Fiorini pointed out that the number of African cities with a population of one million people or more is on par with the US and Europe, at around 50 cities. “If you look at the growth of this spending power, it’s going to be concentrated in the cities. So 40% of the growth going forward is in the cities and that has remarkable implications for consumer companies.”
Instead of targeting countries, Fiorini believes consumer companies should target cities, or even neighbourhoods first. “So really, countries are just a starting ground, but to be really effective you have to think about what are your strategies for the different cities.”
According to Safroadu Yeboah-Amankwah, the majority of African consumers are hopeful and aspirational. “At least 55-ish% of people feel like their lives are going to be better. What is even more shocking is that in Ghana 97% feel that their lives are going to better in the next two years.”
Furthermore, a large chunk of the consumer population is saving money each month. Of the 15,000 consumers that McKinsey surveyed, 72% said they make an effort to save every month. What is interesting about this is that only around 25-26% of these consumers are saving for an emergency. The rest, as Fiorini pointed out, are saving for large purchases.

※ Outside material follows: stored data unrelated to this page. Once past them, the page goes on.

Al2 Pt1 Ti1 (space group #26) was studied in EAM (force field), where its bulk modulus B equals 126 GPa.
cubic perovskite SrTaO<sub>3</sub> was studied in MACE-MPA-0 (machine-learned potential), where its bulk modulus B equals 183 GPa.
ordered Ta<sub>0.5</sub>Nb<sub>0.5</sub>C (space group #187) was studied in PET-MAD-S 1.6 (machine-learned potential), where its bulk modulus B equals 227 GPa.
CuCo7 (space group P4/mmm) was studied in SevenNet-l3i5 (machine-learned potential), where its bulk modulus B equals 156 GPa.
Within PET-OMat-S (machine-learned potential), Cd1 Er1 Hg1 Y1 (space group #216) is found to have a bulk modulus B of 59 GPa.
Within MACE-MPA-0 (machine-learned potential), ordered Si<sub>0.5</sub>Ge<sub>0.5</sub>O<sub>2</sub> (space group #65) is found to have a bulk modulus B of 246 GPa.
Li3 Se2 Ta1 Te2 (space group #9) was studied in MACE-MPA-0 (machine-learned potential), where its bulk modulus B equals 13 GPa.
Ge1 O4 Ti1 (space group #65) was studied in PET-MAD-S 1.6 (machine-learned potential), where its bulk modulus B equals 227 GPa.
Within r²SCAN+rVV10, a MgF2(110) [P42/mnm]/BaZnO2(10-10) [P3121] stack is found to have a work of separation of 1.39 J/m², a shortest distance across of 2.03 Å and an interface dipole of 1.77 eV.

a PdIn/AlSb(001) Schottky junction was studied in DFT (r2SCAN), where its interface energy equals 0.381 J/m².

Within dielectric-dependent PBE0, amorphous Hf2Y2O7/4H-SiC (remark: a learned potential made the glass) is found to have a calculated insulator gap of 6.18 eV.

a Nb5Te4(110) [I4/m]/WB2(10-12) [P63/mmc] stack was studied in r²SCAN+rVV10, where its work of separation equals 1.44 J/m², its shortest distance across equals 2.20 Å and its contact potential equals -0.748 eV.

{"compound": "polar Pca2₁ phase of HfO2 with 6.25 cat.% Y and 6.25 cat.% Nb", "system": "unstressed, disorder represented by a single Hf28Y2Nb2O64 quasirandom cell", "method": "r2SCAN meta-GGA", "mean static relative permittivity at constant strain": 23.0, "ε_aa(0) at fixed strain, a being the long axis": 20.2, "b-axis static k value at fixed strain": 25.2, "ε_cc(0) at fixed strain, c being the polar axis": 23.5}
{"compound": "polar orthorhombic (Pca21) ZrO2 with Sr on 9.38% of the cation sites and compensating vacancies on 4.69% of the O sites", "system": "stress-free, one quasi-random Zr29Sr3O61 cell", "method": "r2SCAN meta-GGA", "mean static relative permittivity at constant strain": 28.0, "ε_aa(0) at fixed strain, a being the long axis": 23.3, "b-axis static k value at fixed strain": 27.7, "ε_cc(0) at fixed strain, c being the polar axis": 33.0}
{"compound": "polar orthorhombic (Pca2_1) HfO2, Al on 6.25% of cation sites, Sc on 6.25% of cation sites, compensating O vacancies on 3.12% of O sites", "system": "unstressed, disorder represented by a single Hf28Al2Sc2O62 quasirandom cell", "method": "HSE06 hybrid DFT", "remark": "the polar phase is strongly distorted; the cell is held, and may deform if free", "mean static relative permittivity at constant strain": 34.7, "ε_aa(0) at fixed strain, a being the long axis": 20.4, "b-axis static k value at fixed strain": 24.2, "ε_cc(0) at fixed strain, c being the polar axis": 59.5}
{"compound": "tetragonal (P42/nmc) Hf0.5Zr0.5O2 with Ti on 18.8% of the cation sites", "system": "stress-free, one quasi-random Hf13Zr13Ti6O64 cell", "method": "DFT-LDA", "remark": "the same calculation in r2SCAN+rVV10 missed its lab check; the tetragonal cell is distorted, and is tetragonal only on average; the cell is held, and may deform if free", "mean static relative permittivity at constant strain": 40.3, "smallest principal component of the clamped static dielectric tensor": 20.8, "median principal value of the static relative permittivity tensor, constant strain": 41.2, "ε_max^S (static, largest principal value)": 59.1}
{"compound": "Gd-doped monoclinic Hf0.5Zr0.5O2 (P21/c) with Gd on 6.25% of cation sites and charge-compensating vacancies on 1.56% of O sites", "system": "in-plane lattice fixed to the polar phase's (001) plane at -2% biaxial strain, most stable orientation of this phase, one Hf15Zr15Gd2O63 special quasirandom structure", "method": "r2SCAN meta-GGA", "remark": "not checked against measurements", "mean static relative permittivity at constant strain": 17.8, "ε_⊥ at constant strain (long axis ∥ film normal, twofold axis in the film plane)": 15.6, "direction-averaged optical permittivity": 4.66, "smallest principal component of the clamped static dielectric tensor": 15.2, "median principal value of the static relative permittivity tensor, constant strain": 18.7, "ε_max^S (static, largest principal value)": 19.4}
{"compound": "rutile-structured TiO2 with 4 aluminum substituted for titanium and 2 missing oxygen atoms per 16 formula units", "system": "lowest arrangement found, stress-free, space group C2/m, the ideal rutile cell's axes a ≤ b, single domain at 0 K and fixed strain", "method": "r²SCAN+rVV10 with PBEsol's Born charges and ε∞", "remark": "this method missed its lab check; undoped rutile TiO2 comes out much too soft", "average static dielectric constant": 29.2, "static k-value in the a direction": 21.6, "b-axis static dielectric constant": 20.4, "total (ionic + electronic) dielectric constant in the c direction": 45.7}
{"compound": "La-doped monoclinic ZrO2 (P21/c) with La on 6.25% of cation sites and charge-compensating vacancies on 1.56% of O sites", "system": "unstressed, disorder represented by a single Zr30La2O63 quasirandom cell", "method": "DFT-LDA", "mean static relative permittivity at constant strain": 20.2, "smallest principal component of the clamped static dielectric tensor": 16.7, "median principal value of the static relative permittivity tensor, constant strain": 21.1, "ε_max^S (static, largest principal value)": 22.7}
{"compound": "superlattice of alternating (110) layers of rock-salt MgO and BeO", "system": "5 and 1 cation planes in turn, stress-free, space group Pm, pseudocubic axes a ≤ b, single domain at 0 K and fixed strain", "method": "r²SCAN+rVV10 with PBEsol's Born charges and ε∞", "remark": "not checked against measurements; r2SCAN+rVV10 misses the rise in permittivity seen in real (Be,Mg)O films", "average static dielectric constant": 9.26, "out-of-plane static dielectric constant": 8.68, "static k-value in the a direction": 8.99, "b-axis static dielectric constant": 8.99, "total (ionic + electronic) dielectric constant in the c direction": 9.82}
{"compound": "P21/c monoclinic ZrO2 with 12.5% Y and 6.25% Ce cation-site substitution and 3.12% compensating O-site vacancies", "system": "unstressed, disorder represented by a single Zr26Y4Ce2O62 quasirandom cell", "method": "DFT-LDA", "mean static relative permittivity at constant strain": 19.8, "smallest principal component of the clamped static dielectric tensor": 18.0, "median principal value of the static relative permittivity tensor, constant strain": 19.7, "ε_max^S (static, largest principal value)": 21.9}
{"compound": "SrTiO3 (perovskite, 8 f.u.) with In-for-Ti substitution (×1) and interstitial H (×1)", "system": "most stable configuration found, fully relaxed, P1 symmetry, pseudocubic a ≤ b ≤ c, clamped single-domain values at 0 K", "method": "DFT-LDA", "remark": "the same calculation in r2SCAN+rVV10 missed its lab check; the cell is polar, so this may be a frozen ferroelectric's response; omits the quantum motion that keeps real SrTiO3 non-polar", "average static dielectric constant": 78.5, "static k-value in the a direction": 76.1, "b-axis static dielectric constant": 109, "total (ionic + electronic) dielectric constant in the c direction": 50.5}
{"compound": "P21/c monoclinic ZrO2 with 6.25% Al and 6.25% Ga cation-site substitution and 3.12% compensating O-site vacancies", "system": "unstressed, disorder represented by a single Zr28Al2Ga2O62 quasirandom cell", "method": "DFT-LDA", "mean static relative permittivity at constant strain": 18.5, "smallest principal component of the clamped static dielectric tensor": 16.2, "median principal value of the static relative permittivity tensor, constant strain": 18.9, "ε_max^S (static, largest principal value)": 20.5}
{"compound": "anatase-phase TiO2 with 1 Pb substituted for Ti and 1 O atom removed in a cell of 12 formula units", "system": "space group P1, lowest-energy configuration sampled, fully relaxed at zero pressure, a ≤ b in the parent anatase frame, single domain, strain held fixed, 0 K", "method": "r²SCAN+rVV10 with PBEsol's Born charges and ε∞", "remark": "this method missed its lab check; the anatase cell is partly reconstructed", "average static dielectric constant": 35.6, "static k-value in the a direction": 36.1, "b-axis static dielectric constant": 44.1, "total (ionic + electronic) dielectric constant in the c direction": 26.7}
{"compound": "Ga-doped monoclinic ZrO2 (P21/c) with Ga on 12.5% of cation sites and charge-compensating vacancies on 3.12% of O sites", "system": "in-plane lattice fixed to the polar phase's (001) plane at -2% biaxial strain, most stable orientation of this phase, one Zr28Ga4O62 special quasirandom structure", "method": "r²SCAN+rVV10", "remark": "not checked against measurements", "mean static relative permittivity at constant strain": 19.1, "ε_⊥ at constant strain (long axis ∥ film normal, twofold axis in the film plane)": 17.0, "direction-averaged optical permittivity": 4.81, "smallest principal component of the clamped static dielectric tensor": 16.7, "median principal value of the static relative permittivity tensor, constant strain": 19.6, "ε_max^S (static, largest principal value)": 20.9}
{"compound": "(Zn, Ta) co-doped anatase TiO2 (2 Zn_Ti + 4 Ta_Ti in 12 f.u.)", "system": "most stable of the configurations tested, unstressed P-1 structure, axes as in ideal anatase with a ≤ b, single-domain constant-strain values at 0 K", "method": "DFT-LDA", "remark": "the same calculation in r2SCAN+rVV10 missed its lab check", "average static dielectric constant": 30.8, "static k-value in the a direction": 37.2, "b-axis static dielectric constant": 33.4, "total (ionic + electronic) dielectric constant in the c direction": 21.9}
{"compound": "tetragonal (P42/nmc) ZrO2:La with La at a cation-site fraction of 6.25% and compensating V_O at an O-site fraction of 1.56%", "system": "in-plane lattice fixed to the polar phase's (001) plane at 0% biaxial strain, most stable orientation of this phase, one Zr30La2O63 special quasirandom structure", "method": "DFT (PBEsol)", "remark": "the same calculation in r2SCAN+rVV10 missed its lab check; functionals disagree widely", "mean static relative permittivity at constant strain": 60.5, "clamped static out-of-plane κ for a fourfold axis lying in the film plane": 75.0, "smallest principal component of the clamped static dielectric tensor": 21.6, "median principal value of the static relative permittivity tensor, constant strain": 65.5, "ε_max^S (static, largest principal value)": 94.4}
{"compound": "SrTiO3 perovskite", "system": "(111) film at +2% biaxial strain, space group P1, pseudocubic axes a ≤ b ≤ c, single domain at 0 K and fixed strain", "method": "DFT-LDA", "remark": "the same calculation in r2SCAN+rVV10 missed its lab check; a very soft mode makes the permittivity uncertain normal to the film; functionals disagree over twofold along one direction; functionals give different space groups; the cell is polar, so this may be a frozen ferroelectric's response; omits the quantum motion that keeps real SrTiO3 non-polar", "average static dielectric constant": 336, "out-of-plane static dielectric constant": 219, "static k-value in the a direction": 176, "b-axis static dielectric constant": 510, "total (ionic + electronic) dielectric constant in the c direction": 318}
{"compound": "Y-doped ferroelectric orthorhombic ZrO2 (Pca2_1, 12.5% of cation sites) with charge-compensating vacancies on 3.12% of the O sites and the dopants successively filling adjacent cation planes perpendicular to the a axis", "system": "no external stress, supercell composition Zr28Y4O62", "method": "DFT (PBEsol)", "remark": "the polar phase is strongly distorted", "mean static relative permittivity at constant strain": 30.1, "direction-averaged optical permittivity": 5.32, "ε_aa(0) at fixed strain, a being the long axis": 23.6, "b-axis static k value at fixed strain": 33.3, "ε_cc(0) at fixed strain, c being the polar axis": 33.4}
{"compound": "rutile TiO2/GeO2 (001) superlattice", "system": "1 and 1 cation planes in turn, stress-free, space group Cmmm, the ideal rutile cell's axes a ≤ b, single domain at 0 K and fixed strain", "method": "r²SCAN+rVV10 with PBEsol's Born charges and ε∞", "remark": "this method missed its lab check; undoped rutile TiO2 comes out much too soft", "average static dielectric constant": 52.5, "out-of-plane static dielectric constant": 99.8, "static k-value in the a direction": 28.8, "b-axis static dielectric constant": 28.8, "total (ionic + electronic) dielectric constant in the c direction": 99.8}
{"compound": "rutile TiO2 with 1 Ti replaced by Zr in a supercell of 8 formula units", "system": "P-1 film in (101) orientation, in-plane lattice locked to RuO2, ideal rutile coordinate system, one domain, fixed cell at 0 K", "method": "DFT (PBEsol)", "remark": "the same calculation in r2SCAN+rVV10 missed its lab check; a very soft mode makes the permittivity uncertain normal to the film; functionals disagree on whether it's polar; for one orientation of the dopants; undoped rutile TiO2 comes out much too soft", "average static dielectric constant": 268, "out-of-plane static dielectric constant": 510, "static k-value in the a direction": 251, "b-axis static dielectric constant": 148, "total (ionic + electronic) dielectric constant in the c direction": 404}
{"compound": "rock-salt MgO with 1 Be for Mg in 16 formula units", "system": "(111) film clamped to the lattice of NbN, space group Cm, pseudocubic axes a ≤ b ≤ c, single domain at 0 K and fixed strain", "method": "DFT (PBEsol)", "remark": "the same calculation in r2SCAN+rVV10 missed its lab check; r2SCAN+rVV10 misses the rise in permittivity seen in real (Be,Mg)O films", "average static dielectric constant": 12.8, "out-of-plane static dielectric constant": 12.5, "static k-value in the a direction": 12.4, "b-axis static dielectric constant": 13.0, "total (ionic + electronic) dielectric constant in the c direction": 13.0}
{"compound": "substoichiometric polar Pca2_1 Hf0.75Zr0.25O2 with uncompensated oxygen vacancies occupying 1.56% of the O sublattice", "system": "unstressed, disorder represented by a single Hf24Zr8O63 quasirandom cell", "method": "r2SCAN meta-GGA", "remark": "not checked against measurements", "mean static relative permittivity at constant strain": 22.6, "direction-averaged optical permittivity": 4.97, "ε_aa(0) at fixed strain, a being the long axis": 19.9, "b-axis static k value at fixed strain": 24.6, "ε_cc(0) at fixed strain, c being the polar axis": 23.4}
{"compound": "Nd-doped monoclinic ZrO2 (P21/c) with Nd on 18.8% of cation sites and charge-compensating vacancies on 4.69% of O sites", "system": "unstressed, disorder represented by a single Zr26Nd6O61 quasirandom cell", "method": "r2SCAN meta-GGA", "mean static relative permittivity at constant strain": 21.1, "smallest principal component of the clamped static dielectric tensor": 18.5, "median principal value of the static relative permittivity tensor, constant strain": 21.5, "ε_max^S (static, largest principal value)": 23.4}
{"compound": "rutile TiO2 with 1 Al for Ti and 1 F for O in 8 formula units", "system": "lowest arrangement found, (101) film clamped to the lattice of SnO2, space group P1, the ideal rutile cell's axes, single domain at 0 K and fixed strain", "method": "DFT (PBEsol)", "remark": "the same calculation in r2SCAN+rVV10 missed its lab check; for one orientation of the dopants; the cell is polar, so this may be a frozen ferroelectric's response; undoped rutile TiO2 comes out much too soft", "average static dielectric constant": 68.6, "out-of-plane static dielectric constant": 88.4, "static k-value in the a direction": 50.6, "b-axis static dielectric constant": 50.1, "total (ionic + electronic) dielectric constant in the c direction": 105}
{"compound": "Pca2₁ ZrO2 with 6.25% Y on cation sites, compensated by vacancies on 1.56% of O sites", "system": "(111) thin film under +2% biaxial strain, one quasirandom Zr30Y2O63 supercell", "method": "r²SCAN+rVV10", "remark": "not checked against measurements", "mean static relative permittivity at constant strain": 29.1, "κ along the surface normal of the film (static, fixed strain)": 28.1, "direction-averaged optical permittivity": 4.96, "ε_aa(0) at fixed strain, a being the long axis": 22.3, "b-axis static k value at fixed strain": 30.0, "ε_cc(0) at fixed strain, c being the polar axis": 35.0}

However, consumer saving behaviour differs across countries and cities. “On one extreme you have South Africa for example where only about one-third of the people say that they save. On the other hand you have Angola where 80% of the people are actually trying to save. So again it’s important to understand, in your category, who is your consumer…” said Fiorini.
When it comes to the influences of consumer decisions, McKinsey’s report shows that television and radio are ranked as the most important and trusted channels for consumers to make purchasing decisions. “What was very surprising is that we found – in terms of who [consumers] use when making a decision – that people listen to their friends and family but they actually generally ignore them… which is by the way very different in North America where friends and family, in terms of recommendation, is actually a huge driver of purchases,” explained Fiorini. “It’s actually maybe a question of evolution of the market, but it is especially surprising of how strong radio is in this market.”
The research also highlighted how consumer behaviour and trends differ between cities in the same country. “If you compare the cities with the rest of the country… you see very [noticeable] market differences in disposable income and spending power… something like 80-120% difference in the consumption per capita,” stated Fiorini. “So we are not talking about one country with one spending profile. You have different countries [with] different types of consumers in a single country.”
In addition, Africans have proven to be brand loyal. “It actually turns out, especially in West Africa, people are very loyal in apparel. Women are unbelievably loyal to local brands. But generally Africans are very loyal,” added Yeboah-Amankwah.
Fiorini also noted that many African consumer goods categories are hugely fragmented. For example, the top six clothing retailers in Nigeria make up less than 2% of the apparel market share in the country. “So you can see the huge fragmentation – the game is there to be taken,” said Fiorini. “The retail industry is there to be transformed.”